I set the hook hard: not the way you do when you are frustrated and anxious about the fishing, but rather the way you do when you know it is "fish on."  The way the fish came with the fly as I set the hook, I was convinced I had hooked another whitefish, and I declared such to Pop, who was re-rigging his gear on the bank behind me.  Almost immediately, the fish pulled harder, and I saw its bright red stripe.  "No! It's a steelhead!," I declared.  The fight was on, but the battle was short lived.  Spring steelhead like that one have already had a long journey - some 850 miles from the ocean, and the fish hadn't fed in several months.  The energy stores it had been surviving on had almost been depleted, and there wasn't much left in the tank for epic battles with flyfisherman.  The hen, on the small size for a steelhead at 23 inches, had an adipose clip, which meant she was born in a hatchery and was destined for a grill or smoker.  I dispatched the fish and cut her gills.

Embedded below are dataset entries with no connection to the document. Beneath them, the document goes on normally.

First-principles data

compound  space group  system  theory  remark  result
Pd2Si  P-62m, hexagonal  free-standing wire, 0.47 nm across and running along [2-1-10],, 8-atom Pd5Si3 repeat unit  PBEsol on rescaled r²SCAN geometries  this method missed its lab check on elements' work functions; partly reconstructed from the ideal cut  work function 4.20 eV
atomic O overlayer on Si-terminated PtSi(011), with axes b < a < c  -  in-plane cell area 1.58 nm²  rev-vdW-DF2  the surface itself rearranges  work function of the adsorbate-covered surface at 5.1 per nm² 6.10 eV; adsorbate Bader charge, averaged over the adlayer, at 5.1 adsorbates/nm² -1.49 e
SiH3 adlayer on the Si-terminated Mo5Si3(110) surface  -  in-plane cell area 1.01 nm²  rev-vdW-DF2  -  work function of the adsorbate-covered surface at 1.0 per nm² 4.89 eV; adsorbate Bader charge, averaged over the adlayer, at 1.0 adsorbates/nm² -0.20 e; work function of the adsorbate-covered surface at 2.0 per nm² 4.84 eV; adsorbate Bader charge, averaged over the adlayer, at 2.0 adsorbates/nm² -0.19 e; work function of the adsorbate-covered surface at 3.0 per nm² 4.79 eV; adsorbate Bader charge, averaged over the adlayer, at 3.0 adsorbates/nm² -0.19 e
NH adsorbed on Al/Ir-terminated IrAl(110)  -  in-plane cell area 1.02 nm²  rev-vdW-DF2  -  work function of the adsorbate-covered surface at 7.8 per nm² 3.35 eV; adsorbate Bader charge, averaged over the adlayer, at 7.8 adsorbates/nm² -1.28 e
lone Mo atom on a free-standing graphene membrane with a divacancy, 4 of its perimeter carbon atoms being replaced by O  -  adsorption configuration, supercell of 70 atoms excluding the adatom  r²SCAN+rVV10  -  vacuum level on the atom's side minus Fermi level 3.96 eV
PF3 adlayer on the Si-terminated CoSi2(111) surface  -  in-plane cell area 1.12 nm²  rev-vdW-DF2  -  work function of the adsorbate-covered surface at 3.6 per nm² 5.26 eV; adsorbate Bader charge, averaged over the adlayer, at 3.6 adsorbates/nm² -0.10 e; work function of the adsorbate-covered surface at 4.5 per nm² 5.23 eV; adsorbate Bader charge, averaged over the adlayer, at 4.5 adsorbates/nm² -0.09 e
adlayer of CH on Si-terminated IrSi(011) (axes b < a < c)  -  in-plane cell area 1.57 nm²  rev-vdW-DF2  the surface itself rearranges  work function of the adsorbate-covered surface at 7.6 per nm² 4.26 eV; adsorbate Bader charge, averaged over the adlayer, at 7.6 adsorbates/nm² -1.05 e; work function of the adsorbate-covered surface at 10.2 per nm² 4.25 eV; adsorbate Bader charge, averaged over the adlayer, at 10.2 adsorbates/nm² -1.14 e; work function of the adsorbate-covered surface at 10.8 per nm² 4.22 eV; adsorbate Bader charge, averaged over the adlayer, at 10.8 adsorbates/nm² -1.15 e
an adlayer of (CH3)3CN on Si-terminated tetragonal MoSi2(112)  -  1.65 nm² cell  rev-vdW-DF2  the surface itself rearranges  work function of the adsorbate-covered surface at 4.2 per nm² 3.19 eV; adsorbate Bader charge, averaged over the adlayer, at 4.2 adsorbates/nm² -1.43 e
one Ag atom on a perfect, vacancy-free 1H-TaS2 ML sheet (freestanding)  -  adsorption configuration, supercell of 48 atoms excluding the adatom  rev-vdW-DF2  -  vacuum level on the atom's side minus Fermi level 5.50 eV
NH2/Mo(111)  -  in-plane cell area 1.2 nm²  rev-vdW-DF2  -  work function of the adsorbate-covered surface at 7.5 per nm² 2.80 eV; adsorbate Bader charge, averaged over the adlayer, at 7.5 adsorbates/nm² -0.54 e; work function of the adsorbate-covered surface at 9.2 per nm² 2.86 eV; adsorbate Bader charge, averaged over the adlayer, at 9.2 adsorbates/nm² -0.53 e; work function of the adsorbate-covered surface at 11.6 per nm² 2.94 eV; adsorbate Bader charge, averaged over the adlayer, at 11.6 adsorbates/nm² -0.51 e
Al(110) + 26.7 H/nm² (adsorbed on the bare surface)  -  surface area of 0.90 nm² per cell  rev-vdW-DF2//r²SCAN+rVV10  a rebuilt layer, which a real surface needn't reach; r2SCAN+rVV10 missed its lab check on level shifts  work function 3.56 eV; work function change relative to the unmodified surface -0.69 eV
Pd lattice-matched in-plane to an Cu(110) substrate  -  1-ML overlayer  r²SCAN+rVV10  -  work function 4.78 eV; shortest adlayer–Cu(substrate) interatomic distance, first adlayer 2.57 Å; net atomic charge from Bader analysis, per first-layer atom -0.21 e; layer-resolved Hirshfeld spin moment per atom of the top layer, absolute value 0.00 Bohr magnetons; first moment of the top layer's d-projected DOS relative to EF -2.00 eV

The thick red blood flowed down a rock at stream's edge and diffused and disappeared into the flow of the river.  I imagine that blood was a microcosm of the diffusion of the waters of this river as it moves toward the ocean, first mixing with the major forks of the Salmon River, then the Snake, then almost washed away in the Columbia.

One of the other members of our fishing party, Jim, had come downstream to watch the battle, and he offered me a congratulatory cigar.  Jim and I sat on the bank in the Salmon Country sun watching the swirls of pungent smoke drift downstream, while Pop gave it one last try.  This wasn't my first steelhead, or the biggest.  It was certainly the hardest-earned fish of my life, but that sense of relaxation I had after a great trip with great friends in beautiful country made me feel like I hadn't worked all that hard for it in the end.

A hard-won steelie and a contented angler.

Enjoying the finer points of a boys' fishing trip with Paul.

Pop soaking up some spring sunshine in some of the finest country in the world.